MongoDB vs SQL: Day 14

Buzz Moschetti


Welcome back to our blog series highlighting the differences between developing an app with MongoDB vs. with RDBMS/SQL. Last week, we added phone numbers to our application. This week, things are going to get a little more sophisticated.

Once again, let’s go over the framework we’ve been using to stage our discussion:

  • We are using Java
  • Assume we have a data access layer in between our application and MongoDB
  • In terms of the date counts as we go through the examples, treat them as relative progress indicators and not the actual time needed to complete the task.
  • We won’t get into exception or error-handling. We won’t muddy the code with boilerplate or persistor logic that does not change from day to day. We won’t get into the database connection or other setup resources. The primary focus will be the core data-handling code.

SQL vs MongoDB: Day 14

Two weeks in and we have 2 new things that need persistence: a list of startup apps organized by region and, more interestingly, some data vended to us by an external entitlements service. The structure might look something like this:

n4.put(“geo”, “US-EAST”);
n4.put(“startupApps”, new String[] {“app1”, “app2”, “app3”});
n5.put(“geo”, “EMEA”);
n5.put(“startupApps”, new String[] {“app6”});
n5.put(“useLocalNumberFormats”, false):
m.put(“preferences”, list2)
n6.put(“optOut”, true);
n6.put(“assertDate”, someDate);
m.put(“attestations”, seclist)

++++++++++

◆ Task
According to the MongoDB vs SQL blog post, which programming language is being used in the series?

◆ Given data
++++++++++

formula & space group & method & average Ni Bader charge [e] & average Zn Bader charge [e] & average Ge Bader charge [e] \\
\hline
Ni$_8$ZnGe$_2$ & Immm & r²SCAN & -0.07 & 0.28 & 0.14 \\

formula & space group & system & method & remark & result \\
\hline
RuFe2Pd & P4/mmm, tetragonal & uniaxial strain ∥ [100]: -1.6% & MACE-MPA-0 (machine-learned potential) & - & energy relative to the unstrained structure 0.368 meV per atom; uniaxial stress σ (positive in tension) -0.584 GPa \\
TlIn3SbBi3 & Amm2, orthorhombic & +3% equibiaxial strain in (001) & DFT-PBE & doubtful & energy relative to the unstrained structure 8.256 meV per atom \\
2H-Si0.5Ge0.5 & - & uniaxial strain ∥ [11-20]: +1.2% & DFT-PBEsol & - & energy relative to the unstrained structure 1.364 meV per atom; uniaxial stress σ (positive in tension) 1.792 GPa \\
wurtzite InN & P63mc & -2.4% biaxial strain in the (11-20) plane & WC & - & energy relative to the unstrained structure 12.03 meV per atom; average in-plane stress (σxx + σyy)/2 (tensile > 0) -4.935 GPa \\
B4As3Sb & Cm, monoclinic & -2% equibiaxial strain in (001) & DFT (LDA) & - & energy relative to the unstrained structure 11.90 meV per atom; average in-plane stress (σxx + σyy)/2 (tensile > 0) -6.770 GPa \\
CaCu2ZrS4 & Pc & +3.6% biaxial strain in the (100) plane, other dimensions held & DFT-PBEsol & - & energy relative to the unstrained structure 25.35 meV per atom; average in-plane stress (σxx + σyy)/2 (tensile > 0) 5.974 GPa \\
BiSc2InN4 & P4/mmm, tetragonal & +2% (001) biaxial strain, out-of-plane dimension fixed & PET-OMat-S (machine-learned potential) & - & energy relative to the unstrained structure 12.15 meV per atom; average in-plane stress (σxx + σyy)/2 (tensile > 0) 6.856 GPa \\
Rh5B4 & P6_3/mmc, hexagonal & uniaxial strain ∥ [11-20]: -1% & MACE-MPA-0 (machine-learned potential) & - & energy relative to the unstrained structure 0.537 meV per atom; uniaxial stress σ (positive in tension) -1.555 GPa \\
Ba2CaTi3O9 & P4/mmm, tetragonal & +0.5% equibiaxial strain in (001) & DFT-PBE & - & energy relative to the unstrained structure 0.590 meV per atom; average in-plane stress (σxx + σyy)/2 (tensile > 0) 1.609 GPa \\
Ca4Bi2O & I4/mmm & -1.5% uniaxial strain along [001] & MACE-MPA-0+D3(BJ) (machine-learned potential) & - & energy relative to the unstrained structure 1.219 meV per atom; uniaxial stress σ (positive in tension) -0.988 GPa \\
Cs2AgScCl6 & P4/mmm, tetragonal & +0.75% equibiaxial strain in (001) & DFT-PBEsol & - & energy relative to the unstrained structure 0.673 meV per atom; average in-plane stress (σxx + σyy)/2 (tensile > 0) 0.533 GPa \\
Li2SrNb2O7 & Cmcm, orthorhombic & -1.5% equibiaxial strain in (001) & DFT-PBE & - & energy relative to the unstrained structure 3.788 meV per atom; average in-plane stress (σxx + σyy)/2 (tensile > 0) -3.266 GPa \\
Mo3Cr3Si2 & R32, rhombohedral & uniaxial strain ∥ [0001]: -1.5% & CHGNet 0.3.0 (machine-learned potential) & - & energy relative to the unstrained structure 1.559 meV per atom; uniaxial stress σ (positive in tension) -2.570 GPa \\
cubic silver oxide & Pn-3m, cubic & -1.5% (001) biaxial strain, out-of-plane dimension fixed & PET-OMat-S (machine-learned potential) & - & energy relative to the unstrained structure 3.832 meV per atom; average in-plane stress (σxx + σyy)/2 (tensile > 0) -2.229 GPa \\
Cs4LiAgV2O8 & Cm, monoclinic & uniaxial strain ∥ [100]: -3% & DFT-PBEsol & - & energy relative to the unstrained structure 1.711 meV per atom; uniaxial stress σ (positive in tension) -0.893 GPa \\
aluminum antimonide & F-43m, cubic & uniaxial strain ∥ [110]: -2.4% & PBE+D3(BJ) & - & energy relative to the unstrained structure 4.306 meV per atom; uniaxial stress σ (positive in tension) -1.972 GPa \\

First-principles data

Cs4TeSeS4 (Cm, No. 8) was studied in optB88-vdW, where its V/N equals 36.1 Å³ per atom.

According to r²SCAN, PtAu3In2 (C2/m) has an imaginary part of the interband dielectric function at 3 eV of 7.6 and an imaginary part of the interband dielectric function at 5 eV of 5.6.

According to r²SCAN, MgZr$_{2}$Pd$_{2}$ (P4/mbm, tetragonal) has a C$_{11}$ of 160 GPa, a C$_{12}$ of 105 GPa, a C$_{13}$ of 101 GPa, a C$_{33}$ of 174 GPa, a C$_{44}$ of 49.0 GPa and a C$_{66}$ of 59.7 GPa.

According to r2SCAN+U, La3NpO4Cl4 (P4mm) has an average net Bader charge per La atom of 2.13 e, an average net Bader charge per Np atom of 2.14 e, an average net Bader charge per O atom of -1.34 e and an average net Bader charge per Cl atom of -0.79 e.

According to r²SCAN, hexagonal Th$_{2}$Co$_{7}$ has a density of states at the Fermi energy of 0.98 per eV per atom.

At the r²SCAN level, RhGaSb (F-43m) shows a bare Drude plasma energy of 6.13 eV, a lowest plasmon frequency of 17.10 eV, a −ε$_{1}$/ε$_{2}$ at 633 nm of 0.03, a solar energy absorption of an opaque layer of 39 %, a VLT (10 nm film) of 29 % and a mean imaginary part of the interband dielectric function from 800 to 2500 nm of 19.

At the r²SCAN level, K$_{2}$ZnSnF$_{6}$ (R$\bar{3}$, rhombohedral) shows a Zn quadrupolar coupling constant C$_{Q}$ (absolute value) of 0.980 MHz, a highest Zn NQR frequency of 0.294 MHz, an EFG tensor eigenvalue V$_{zz}$ for Sn of 2.25 ×10²¹ V/m², an electric field gradient asymmetry η at the tin nucleus of 0.00, an EFG tensor eigenvalue V$_{zz}$ for F of 6.67 ×10²¹ V/m² and an electric field gradient asymmetry η at the fluorine nucleus of 0.05.

According to r²SCAN, CaAg$_{4}$F$_{6}$ (P1, triclinic) has a C$_{44}$ of 14.9 GPa, a C$_{55}$ of 10.9 GPa, a C$_{66}$ of 11.1 GPa, a C$_{14}$ of -6.2 GPa, a C$_{15}$ of -5.5 GPa and a C$_{16}$ of -1.7 GPa.

At the r2SCAN+rVV10 level, RbTlGeS$_{3}$ (C2/m, monoclinic) shows a number of electrons in occupied 4p states per Rb atom of 6.0, a normalized first moment of the occupied Rb 4p projected density of states about the VBM of -10.27 eV, a number of electrons in occupied 6s states per Tl atom of 1.9, a normalized first moment of the occupied Tl 6s projected density of states about the VBM of -3.83 eV, a number of electrons in occupied 6p states per Tl atom of 0.9 and a number of electrons in occupied 4s states per Ge atom of 1.2.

++++++++++

◆ Finished task
Java